This is not a conventional story about growing from being a dancer. This is not about pretty tutus and seashell pink point shoes. This isn’t about the day before the recital and my worn, black jazz shoes. This is about first heartbreak, which contrary to popular belief doesn’t come from the first boy you loved with all your heart. The first heartbreak is the hardest and it usually comes from the places you’d least expect it, a best friend, a family member, or in my case a tiny dance studio located on the corner of a main street.
The small purple studio I grew up in was more than a home away from home to me. It was a safe place, a place where I felt I could totally be myself. I spent sixteen years finding solace in that dance studio, it was somewhere that I grew not only in my dancing, but as a person as well. Though it wasn’t the most glamorous studio with flawless technique and a great competition team, it was my studio and I loved it and the people there with all my heart. The circumstances and details of why I had to leave my studio do not define the fact that my time as a dancer was cut short and not on my own volition. When I had no other choice but to leave my dance studio it was a devastating loss that I don’t think will ever leave me.
Nothing can prepare you for your first heartbreak, the first time when you feel everything inside of you shatter to pieces. When I had to leave my studio I lost my friends, the ones that had felt like a second family to me, and I lost my safe haven, a place where I stumbled around as a toddler and where I exhibited grace as a teenager. Though it may seem trivial, I can’t tell you how many times over the following weeks I cried over having to leave my studio. I remember sobbing to my boyfriend at the time because I was so broken and I remember how angry all of my pain and sadness made him. My broken state effected not only me, but those around me as they watched me fall apart.

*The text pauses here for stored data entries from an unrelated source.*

Relaxed structures from a DFT study of these cases:
- an O vacancy near the interface of amorphous HfO2 on amorphous InGaZn4O7
- an O vacancy with added 2 F near the interface of amorphous HfO2 on amorphous InGaZn4O7

They can include metastable forms and reference structures, such as a clean host or a free molecule. Learned potentials proposed many of the starting structures, and made any amorphous part.

A periodic cell (F2Ga11Hf40In11O156Zn44), relaxed in r2SCAN:
264
Lattice="11 0 0 0 11 0 0 0 26.5684" pbc="T T T"
O 4.367 8.574 0.183
O 10.944 7.078 0.545
O 2.904 6.428 0.724
In 1.434 2.473 0.845
O 6.762 8.925 0.928
O 9.709 9.455 0.868
Zn 7.333 7.063 1.102
Zn 0.164 10.723 1.057
O 6.181 5.5 1.322
Zn 5.909 1.75 1.424
O 1.191 4.43 1.477
Zn 2.855 8.326 1.501
O 5.166 10.937 1.54
O 1.852 9.92 1.588
In 7.985 10.47 1.598
O 10.855 1.506 2.038
Zn 4.44 5.939 1.991
Zn 3.332 0.036 2.172
Zn 10.165 7.906 2.159
O 7.802 1.379 2.39
O 2.616 1.857 2.478
Zn 5.516 9.078 2.522
O 5.385 3.216 2.554
O 8.917 4.056 2.661
Zn 6.943 4.301 2.685
Ga 9.316 2.297 2.84
O 8.446 7.182 2.764
O 4.239 7.698 2.917
Zn 1.56 5.461 2.971
O 3.378 5.298 3.616
O 0.133 6.54 3.596
O 7.066 9.868 3.576
Zn 1.021 1.69 3.687
In 3.795 3.1 3.801
O 10.24 9.177 3.926
O 4.032 10.558 4.014
In 9.088 5.628 4.104
Zn 5.862 0.199 4.371
Zn 8.222 8.558 4.353
O 10.053 1.875 4.561
O 7.123 4.85 4.592
O 2.209 8.332 4.574
Ga 3.607 6.962 4.665
Ga 0.412 7.971 4.744
Zn 10.235 10.921 4.83
O 5.173 1.998 5.033
O 1.999 3.011 4.952
O 1.31 0.243 5.171
Ga 2.779 10.005 5.176
Zn 6.489 3.317 5.486
O 8.326 7.143 5.645
O 5.088 7.328 5.702
O 10.138 4.913 5.814
Zn 1.122 4.664 5.921
Zn 6.578 6.102 6.085
O 2.48 6.061 6.183
Zn 9.657 3.021 6.266
O 9.174 10.451 6.347
O 6.14 10.787 6.349
Ga 1.557 1.738 6.375
O 0.149 7.825 6.544
O 7.823 2.38 6.731
Zn 5.442 8.947 6.708
Zn 4.85 1.275 6.801
O 5.437 4.48 6.858
O 3.362 9.458 6.877
Ga 7.796 0.466 6.982
O 0.513 3.071 7.095
O 2.993 1.153 7.339
In 9.51 6.545 7.312
Zn 3.814 5.316 7.463
Zn 2.04 7.674 7.502
Zn 10.426 9.474 7.487
F 0.32 0.577 7.704
O 7.703 5.49 7.958
O 6.397 8.278 8.3
In 6.639 3.645 8.436
Ga 2.696 10.485 8.392
O 5.291 2.017 8.552
O 1.268 9.234 8.582
O 7.618 0.174 8.76
Zn 0.797 4.029 8.818
O 2.787 4.225 8.813
O 10.709 5.59 8.753
O 3.466 6.979 8.792
O 9.456 8.343 8.801
F 9.601 2.191 9.004
Zn 3.323 2.369 9.203
Zn 4.691 8.366 9.408
Ga 0.303 1.234 9.527
Zn 5.783 0.491 9.634
In 6.784 6.48 9.557
O 4.229 10.233 9.554
O 2.115 0.68 9.736
In 7.769 9.328 9.809
O 5.365 4.976 10.009
Zn 8.274 1.428 10.349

The hurt still lingers every once and a while, but it didn’t take me very long after the fallout to pick up the pieces of my heart. In the end, I think being a dancer is what ultimately helped me overcome the loss of my dance studio and studio family. As I grew as a dancer I learned to never give up. If I didn’t push myself so hard over those years, I never would’ve became the dancer I was and the person I am today. That determination and drive from being a dancer carried over into my everyday life. Just like I knew I couldn’t give up on perfecting my pirouettes, I knew that I couldn’t give up on regaining the part of me I lost and allowing myself to be happy again. I am thankful for all those years of dancing that taught me I am the best me I can be, that I should always work hard towards my goals, and that I should never let anything get in the way of my success. I grew from my loss and though I had to move on, dance itself will always be a big part of my life, even though that little purple studio isn’t anymore. One of my favorite quotes is, “I found myself when I lost you,” and I think this quote applies to so much more than just that boy who broke your heart in high school. I believe it applies to the things that really built you as a person and sometimes those things are the losses that hurt the most.